Grae, Starzinger & Brehm, et. al.

Grae, Starzinger & Brehm, et. al.
September 25, 2019 Plume
Tanya Grae on “The Path of Non-Attachment”:

 

A few months after Hurricane Andrew hit, some people began calling it Saint Andrew. As a Category 5, it caused such total destruction that insurers wrote checks for the maximum policy value of homes and their contents. Everything people owned, new again, as if nothing happened. Of course, that wasn’t the case for all or even most, as some things can never be replaced. Those able to recover the monetary value still lost irreplaceable personal items as well as their sense of place and security. Modern conveniences (electricity, air conditioning, hot water, refrigeration) weren’t available for months. Life stood still: apocalyptic, out-of-body. In the post-traumatic stress, people were not themselves. I lost most of my memory of the time. I blacked it out, shell-shocked. In the face of disaster and with little warning, all we can do is survive. It struck me that the storm was like a bad relationship: comes on suddenly but feels like it’ll never end. And then there’s the years we throw into things. So often the real blessing is finding a way to let go.

 
Page Hill Starzinger on “Black Apples” and “Landing”:

These two poems are from a poetry collection called Vortex Street coming in spring 2020 from Barrow Street Press. The book speaks to loss—childlessness and parental death—and to finding a new world and home. In “Black Apples” the first nine lines suggests the connection between infertility, cities, pollution, and environmental damage. The next section speaks to the loss of my parents: first to alcohol, second to dementia, and third to death.  The question for me was how to move beyond this place of grief and mourning. “Landing” was one answer. The end of the book pushes out into new territory without losing sight of where I came from.

 

Peter Campion on “Government Center”:

“Government Center” began as a section of a much longer poem, a poetic mural containing scenes drawn from my teen age years in Boston. After a year of revising, I abandoned this longer poem—it felt at once unruly and schematic, as if I had strong-armed the material into a thesis. My happy surprise was to find that some of the discrete scenes or sections formed their own poems. “Government Center” was the first of these. I’m still working on a couple more.

 

John Brehm on “I Decided to Weigh My Head”:

One of the great things about being a poet is that if you do something ridiculous you can write a poem about it. I have a rather large head and also a lot of neck pain, and at a certain point it occurred to me that these two facts might be related. So I decided to weigh my head and find out. When I saw the number, 8.8 lbs., that seemed significant in various ways. I have since learned that the average human head weighs 10-11 lbs, which would put me under the average. That seems unlikely, given the size of my head and weightiness of my thought. I assume the discrepancy comes from weighing heads in a detached state. I was not willing to go that far to find my answer.

 

Mihaela Moscaliuc on “The House”:

The House” began in loss, with loss, on the threshold of a recurrent dream and in the echo of another poem. This piece remains mysterious to me, as mysterious and ambiguous as the house. It’s a house achingly intimate but which I don’t know really, a house that beckons with palpable memories but is in too precarious a state to enter–

 

William Lessard on “mother of stains”:

I began this poem in a Vancouver hotel a few hours after hearing that my mother had died. While it is difficult to recall my mental state, I remember setting out to let the details of each line hold emotions I had no other way to express. Clark Coolidge’s Poet, published by Pressed Wafer, was perched on my lap throughout.

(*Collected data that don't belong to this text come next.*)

N -5.572 17.257 -4.439
N -3.072 11.032 -2.753
Al 0.037 11.06 -2.779
N -3.103 4.741 -2.683
N 1.954 4.749 -2.692
Al 0.029 4.8 -2.738
Al 0.031 7.843 -2.737
Al -5.009 7.935 -2.701
N -3.12 7.912 -2.674
N 1.956 7.9 -2.678
Al -5.004 11.067 -2.742
Al -5.004 14.22 -2.732
N -3.07 14.252 -2.75
N -5.626 12.641 -2.067
N -0.6 12.645 -2.062
N -5.655 9.506 -1.929
Al -2.493 12.64 -1.888
N -0.518 3.149 -1.821
Al -2.428 3.168 -1.826
Al -2.508 6.327 -1.814
N -0.625 6.321 -1.847
Al -7.526 9.501 -1.83
Al -2.43 9.481 -1.819
N -0.518 9.496 -1.811
Al -7.453 12.644 -1.82
Al -4.984 6.316 0.029
N -3.032 6.326 0.04
N -2.917 9.485 0.006
Sc -5.005 9.655 0.013
N -8.105 12.643 -0.027
N -2.582 12.62 -0.038
Sc -0.215 12.639 -0.029
Al -2.453 4.722 0.947
N -5.572 7.855 0.93
Al -2.454 7.928 0.949
Al -7.528 11.127 0.946
Al -2.452 11.053 0.952
N -5.714 11.144 1.089
N -3.086 4.737 2.744
Al -4.973 7.905 2.7
N -3.084 7.909 2.745

A periodic cell (Al55N64NiSc8, charge -3), relaxed in r2SCAN:
128
Lattice="-10.0372 -6.3218 -0.0035 10.0372 -6.3218 0.0035 0.0141 -6.3218 10.9645" pbc="T T T"
N -2.951 -9.493 0.006
Al 0.014 -9.492 0.032
Sc -5.046 -9.393 0.002
Sc -0.225 -6.324 0.001
N 1.979 -6.329 0.003
Al 5.021 -6.34 0.036
N 6.985 -6.316 0.018
Al 0.011 -3.151 0.04
N 1.96 -3.151 0.008
Ni -4.542 -6.021 0.355
Al 2.487 -11.089 0.945
Al -2.493 -11.049 0.941
Al -7.466 -7.856 0.932
Al 2.534 -7.902 0.918
Al 7.561 -7.908 0.947
Al 2.52 -4.761 0.924
Al -2.533 -4.743 0.93
N -0.61 -10.984 0.998
N -0.553 -8.056 1.038
Al -2.452 -7.937 0.958
N 4.429 -7.85 0.964
N -5.648 -7.848 1.043
N 4.418 -4.831 0.972
N -0.579 -4.601 1.025
N -0.593 -1.651 1.003
N -5.776 -4.749 1.113
Al -10.012 -7.909 2.749
Al 5.027 -7.913 2.729
Al -4.979 -7.845 2.715
Al -4.96 -4.807 2.716
Al 0.037 -4.71 2.75
Al 5.026 -4.748 2.735
N -3.093 -11.074 2.759
Al -0.005 -11.05 2.76
N 1.876 -11.055 2.785
N -8.121 -7.904 2.763
N -3.061 -7.889 2.781
Al 0.055 -7.937 2.76
N 1.959 -7.929 2.767
N 6.947 -7.889 2.762
N -3.04 -4.741 2.817
N 1.949 -4.722 2.766
N 4.404 -6.328 3.547
Al 2.509 -12.638 3.638
Al -7.443 -9.465 3.643
Al -2.522 -9.478 3.648
N -0.642 -9.488 3.566
Al 2.601 -9.508 3.648
N -5.652 -6.327 3.593
Al 2.522 -6.325 3.637
N -0.618 -3.145 3.564
Al -2.471 -12.646 3.66
N -0.558 -12.645 3.672
N -5.531 -9.472 3.667
N 4.511 -9.502 3.677
Al 7.535 -9.477 3.655
Al -2.418 -6.318 3.661
N -0.496 -6.325 3.672
N -2.966 -12.642 5.486
Al 0.025 -12.644 5.506
N 1.973 -12.645 5.503
N -7.965 -9.476 5.474
Al -4.985 -9.465 5.496
N -3.03 -9.474 5.501
Sc 0.007 -9.48 5.48
N 2.071 -9.491 5.478
Al 5.06 -9.504 5.494
N 7.016 -9.486 5.51
Sc -5.002 -6.324 5.49
N -2.931 -6.324 5.49
Al 0.05 -6.322 5.516
N 2.006 -6.322 5.504
Sc 4.989 -6.323 5.508
Sc 0.007 -3.164 5.484
Al -2.473 -14.213 6.428
Al 2.559 -14.236 6.43
Al -2.473 -11.071 6.426
Al 2.561 -11.053 6.428
Al 7.574 -11.077 6.436
Al -7.463 -11.038 6.438
N -5.59 -10.928 6.435
N 4.445 -8.042 6.429
Al -2.463 -7.888 6.432
Al 2.573 -7.929 6.437
N -0.587 -14.136 6.455
N -0.587 -11.149 6.45
N 4.44 -10.982 6.476
N -5.6 -7.986 6.475
N -0.582 -7.806 6.468
N -0.583 -4.839 6.469
N -3.078 -14.247 8.221
Al 0.039 -14.209 8.219
N 1.942 -14.22 8.231
N -8.127 -11.065 8.225
Al -4.991 -11.068 8.23
Al 0.042 -11.077 8.215
N 1.945 -11.074 8.229
N -3.063 -11.038 8.223
Al 5.031 -11.041 8.248
N 6.947 -11.049 8.243
Al -5.004 -7.934 8.248
N -3.088 -7.914 8.233
Al 0.031 -7.884 8.229
N 1.915 -7.9 8.225
Al 5.035 -7.905 8.214
Al 0.025 -4.757 8.232
N -5.612 -12.651 8.868
N -0.59 -12.641 8.948
N -5.656 -9.492 9.015
N 4.379 -9.477 9.011
N -0.65 -6.323 9.01
Al -2.454 -15.792 9.148
N -0.539 -15.803 9.139
Al 2.512 -15.818 9.131
Al -7.414 -12.643 9.125
Al -2.502 -12.648 9.104
N 4.477 -12.647 9.148
Al 7.51 -12.645 9.128
Al -2.431 -9.484 9.143
N -0.516 -9.482 9.132
Al 2.505 -9.473 9.126
Al 2.541 -12.647 9.164
N -2.588 -12.701 10.946
N -8.017 -12.646 10.933
N 1.943 -15.812 10.962
Sc 10.018 -12.645 10.953
Sc -4.967 -9.647 10.958
N -2.872 -9.437 10.953

A periodic cell (Al55N64NiSc8, charge -3), relaxed in r2SCAN:
128
Lattice="-10.0372 -6.3218 -0.0035 10.0372 -6.3218 0.0035 0.0141 -6.3218 10.9645" pbc="T T T"
N -2.934 -9.488 0.003
Al 0.031 -9.498 0.04
N 1.964 -9.486 0.01
N -8.061 -6.295 0.012
N -2.57 -6.311 0.034
Sc -0.197 -6.321 0.004
N 1.998 -6.317 0.007
Al 5.022 -6.314 0.038
N 6.989 -6.324 0.021
Sc 9.986 -6.319 0.007
Sc -5.048 -3.247 0.009
N -2.951 -3.168 0.01
N 1.963 -3.151 0.005
Al 0.042 -3.144 0.039
Al -2.494 -11.04 0.947
Al -7.469 -7.865 0.928
Al -2.456 -7.91 0.942
Al 2.528 -7.883 0.932
Al 7.546 -7.926 0.949
Al 2.541 -4.747 0.929
Al 2.558 -11.087 0.955
N -0.61 -10.977 1.01
N -0.542 -8.052 1.034
N 4.423 -7.817 0.983
N 4.427 -4.816 0.976
Al -2.434 -4.729 0.955
N -0.533 -4.588 1.035
N -0.61 -1.668 1.003
N -5.667 -4.776 1.052
N -5.672 -7.931 1.172
Al -5.007 -11.06 2.732
Al 5.032 -7.896 2.746
Al -4.993 -4.781 2.722
N -3.088 -11.072 2.766
Al 0.02 -11.05 2.758
N 1.913 -11.053 2.785
N -8.134 -7.91 2.773
Al -4.964 -7.879 2.789
N -3.052 -7.885 2.782
Al 0.058 -7.933 2.762
N 1.963 -7.921 2.777
N 6.948 -7.893 2.767
N -3.069 -4.762 2.77
Al 0.064 -4.709 2.763
N 1.967 -4.719 2.777
Al 0.016 -1.596 2.755
Al 2.512 -12.649 3.643
Al -2.504 -9.481 3.648
N -0.622 -9.488 3.57
Al 7.52 -9.492 3.649
N -5.643 -6.317 3.59
N 4.414 -6.32 3.564
N -0.634 -3.158 3.564
Al -2.462 -12.643 3.663
N -0.548 -12.644 3.672
Al -7.439 -9.462 3.654
N -5.528 -9.48 3.699
Al 2.601 -9.498 3.663
N 4.511 -9.49 3.685
Al -2.415 -6.32 3.656
N -0.493 -6.32 3.674
Al 2.534 -6.32 3.651
N -2.955 -12.646 5.49
Al 0.03 -12.648 5.51
N 1.978 -12.649 5.504
N -7.967 -9.48 5.483
Al -4.973 -9.469 5.506
N -3.018 -9.477 5.507
Sc 0.016 -9.481 5.491
N 2.08 -9.489 5.491
Al 5.06 -9.499 5.516
N 7.017 -9.497 5.506
Sc -4.993 -6.33 5.486
N -2.921 -6.326 5.486
Al 0.057 -6.325 5.522
N 2.011 -6.327 5.514
Sc 5.003 -6.332 5.529
Sc 0.006 -3.167 5.485
Al -2.469 -14.218 6.436
Al 2.559 -14.238 6.433
Al -2.461 -11.079 6.435
Al 2.563 -11.059 6.433
Al 7.583 -11.083 6.439
Al -7.467 -11.043 6.446
N -5.594 -10.928 6.429
Al -2.454 -7.89 6.438
N -0.582 -14.141 6.456
N -0.579 -11.152 6.457
N 4.443 -10.999 6.458
N -5.596 -7.988 6.476
N 4.459 -8.038 6.469
Al 2.588 -7.93 6.457
N -0.575 -7.809 6.476
N -0.574 -4.842 6.474
N -3.055 -14.255 8.229
Al 0.036 -14.213 8.222
N 1.941 -14.22 8.234
N -8.12 -11.074 8.237
Al 0.037 -11.085 8.224
N 1.935 -11.081 8.23
Al 5.043 -11.075 8.227
N 6.959 -11.061 8.241
Al -4.975 -11.012 8.193
N -3.06 -11.038 8.234
Al -5 -7.927 8.247
N -3.083 -7.922 8.243
Al 0.034 -7.887 8.241
N 1.918 -7.902 8.24
Al 0.034 -4.764 8.239
Al -4.99 -14.242 8.301
N -5.604 -12.581 8.817
N -0.596 -12.649 8.96
N 4.366 -9.553 8.96
N -5.655 -9.48 9.014
N -0.644 -6.326 9.018
N -0.521 -15.811 9.146
Al 2.507 -15.819 9.129
N 4.481 -12.659 9.148
Al 7.518 -12.649 9.131
N -0.523 -9.485 9.148
Al 2.518 -9.481 9.125
Al -2.438 -15.801 9.151
Al -7.418 -12.662 9.16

The sonnet is a form I have never written in, but under the circumstances, I was willing to try anything. If the work at all succeeds, it’s not because of the words themselves, but the eternal silence into which each line dissolves. The music to which the piece aspires is Satie’s “Gymnopédie No. 1” and Bill Evans’ “Peace Piece.”

 

Stephanie Burt on AFTER CALLIMACHUS”:

These poems come from a collection (out in 2020) that adapts, translated, and takes off from poems and fragments of Callimachus, the Greek Alexandrian poet of late antiquity famous for his craft, his learning, his devotion to small-scale forms, and his snarkiness about literary rivals. (He was also a librarian, and may have been a teacher.) The Aetia, which survive only in fragments– some that comprise whole narratives, some a few words– relay the origins of customs, places, and legends; the Epigrams survive as an intact set of short poems, some annoyed, some thankful, some sad. Some of my versions stay close to the originals; others add to what we have, or transform it– Epigram 54, for example, in Callimachus’s Greek, prays to the goddess of childbirth, but the reminder that many kids are trans is mine.

 

Daniele Pantano on “Fallow Ground” and “Geometries of Exile (Or)”:

 “Fallow Ground” and “Geometries of Exile (Or),” which were first drafted in Sicily during the summer of 2018, address issues of migration, trauma, exile, and writing one’s way home. As the great Lee Harwood once said,  “The poem is always unfinished and open ended and only complete (and then only in one way) when read by someone else . . . The important telegram torn in half and only one half given to the reader to fill in the missing half,” so rather than adding any unnecessary explanatory details about the poems, I will gladly wait for the readers to complete my telegrams. I can, however, add a few words about why poetry matters, why poetry is immeasurably valuable to me: In the best of all possible worlds, poetry is supremely important and utterly superfluous; poetry changes everything and nothing at all. 

 

Linda Pastan on “My Obituary”:

I wish I could mention some interesting, intellectual trigger that started this poem. But I always read the obituary section of the Times, and lately I’ve noticed that most of the people who died were younger than I am. Which started me thinking…

 

David Wojahn on “Borges at Dolphin Books: New Orleans, 1982”:

The encounter with Borges actually happened, in much the way it’s described in the poem–I even got him to sign a copy of one of his books for me.  Borges’ “bookishness,” if that’s the right term, always seemed to me more mystical than pedantic, and in homage to that I sampled a good many lines from other writers which you’ll recognize–Milton, Transtromer, Rilke.

 

Patricia S. Jones on “Milk Ice”:

A couple of years ago, David Rivard posted a status about driving through fog.  Fog fascinates me–I know fog is really cloud.  Clouds look like milk. So, this poem is associative–a way of marrying earth and sky where clouds usually are.  I hope it makes readers consider that even on earth, we may be in the clouds and they are dangerous.